The Food and Agriculture Organization of the UN (FAO) has released two publications focused on boosting agriculture’s contribution to the achievement of the Paris Agreement on climate change. The Organization launched the resources in conjunction with the UN Climate Change Conference in Bonn, Germany.
Leading up to the UN Climate Change Conference (COP 23), FAO Director-General José Graziano da Silva noted the importance of addressing both agriculture’s emissions as well as the worldwide impacts that climate change will have on food security and nutrition. He called for integrating climate change mitigation and adaptation across the entire food system. With regard to agriculture, da Silva said, “much more needs to be done to reduce these emissions and to simultaneously improve yields and build resilience.”
To help meet these needs, on the occasion of the climate summit’s ‘Agriculture Action Day,’ FAO launched a resource titled, ‘Climate-Smart Agriculture Sourcebook.’ A second edition, the online sourcebook provides information on how to make agriculture more sustainable and productive while also reducing its climate impacts.
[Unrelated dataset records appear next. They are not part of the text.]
Simulation summary

We ran DFT-PBEsol on wolframite InTaO4 (P2/c) (-0.5% biaxial strain in the (001) plane) and found that its elastic strain energy is 0.547 meV atom⁻¹ and its average in-plane stress (σ<sub>xx</sub> + σ<sub>yy</sub>)/2 (tensile > 0) is -1.458 GPa.
When PbZn<sub>3</sub>SSe<sub>3</sub> (Pmm2) is calculated with DFT-HSE06, the theoretical smallest valence-to-conduction band gap at the same k-point is 2.188 eV.
When Pd<sub>3</sub>Pt<sub>3</sub>Cu<sub>2</sub> (Immm) is calculated with HISS, the theoretical band-gap energy is 0.00 eV.
We ran vdW-DF-C09 on HgZn<sub>4</sub>Te<sub>5</sub> (R3m) (uniaxial strain ∥ [1-100]: +3%, transverse dimensions constant) and found that its theoretical band-gap energy is 0.50 eV.
When rock-salt GaN (Fm-3m) (+3% equibiaxial strain in (110)) is calculated with HISS, the theoretical band-gap energy is 2.04 eV. Experiment gives unstrained GaN (phase not stated) a band gap of 3.5 eV (direct, at low temperature).
When Pb<sub>4</sub>S<sub>3</sub>Se<sub>3</sub>Te<sub>2</sub> (P3m1) is calculated with DFT (LDA) (remark: doubtful: it includes the strain energy of another functional's geometry), the enthalpy of formation is -0.07 eV atom⁻¹.
When InGaF6 (R-3) is calculated with DFT-HSE06, the theoretical band-gap energy is 6.98 eV.
We ran DFT-HSE06 on MnAlSn (Pnma) (+1.6% biaxial strain in the (001) plane) and found that its unit cell dimension a is 6.614 angstrom, its lattice parameter b is 3.280 angstrom, its c lattice constant is 8.474 angstrom, its ρ is 7.248 g/cc, its mean distance to the closest neighbouring atom is 2.608 angstrom and its shortest Mn–X distance (X in the first shell) is 2.591 angstrom.
We ran DFT-HSE06 on MgCdVO<sub>4</sub> (Cm) and found that its mean atomic volume is 12.2 Å³ per atom.
When 3R-TaS<sub>2</sub> (-1% equibiaxial strain in (0001)) is calculated with rVV10 (remark: without LO-TO splitting), the highest phonon wavenumber at q = 0 (without LO–TO splitting) is 386 cm-1. Measurements on unstrained TaS2 (2H, P63/mmc) find a highest zone-centre phonon of 400 cm⁻¹ (Raman spectroscopy).
When Pb2GeSn (Pmm2) (at 1.5 GPa) is calculated with DFT-HSE06, the theoretical band-gap energy is 0.00 eV.
We ran DFT-r2SCAN on Si<sub>7</sub>Ge<sub>9</sub> (P3m1) (+1.6% strain applied along the [0001] axis) and found that its elastic strain energy is 3.261 meV atom⁻¹ and its axial stress under uniaxial loading (tensile positive) is 3.007 GPa.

According to FAO, the second edition adds new modules addressing climate change adaptation and mitigation, integrated production systems, knowledge-support systems for rural producers, the role of gender, and how to improve implementation.
FAO also launched a report titled, ‘Tracking adaptation in agriculture sectors: Climate change adaptation indicators.’ The publication presents a “framework and methodology for Tracking Adaptation in Agricultural Sectors (TAAS) at the national level.” Looking at adaptation processes across agricultural sub-sectors, the document analyzes the interrelationships between four categories of indicators: natural resources and ecosystems; agricultural production systems; socio-economics; and institutional and policy systems that drive adaptation processes and outcomes.
On outcomes related to agriculture from COP 23, including the COP’s decision on agriculture, da Silva noted that, “it will help create an enabling environment for countries and non-state actors to conduct activities in the agricultural sectors that are key to achieve the objectives of the Paris Agreement.”
The COP decision invites parties to submit, to UNFCCC subsidiary bodies, information on, inter alia: soil carbon, soil health and soil fertility under grassland and cropland as well as integrated systems, including water management; improved nutrient use and manure management towards sustainable and resilient agricultural systems; improved livestock management systems; and the socioeconomic and food security dimensions of climate change in the agricultural sector.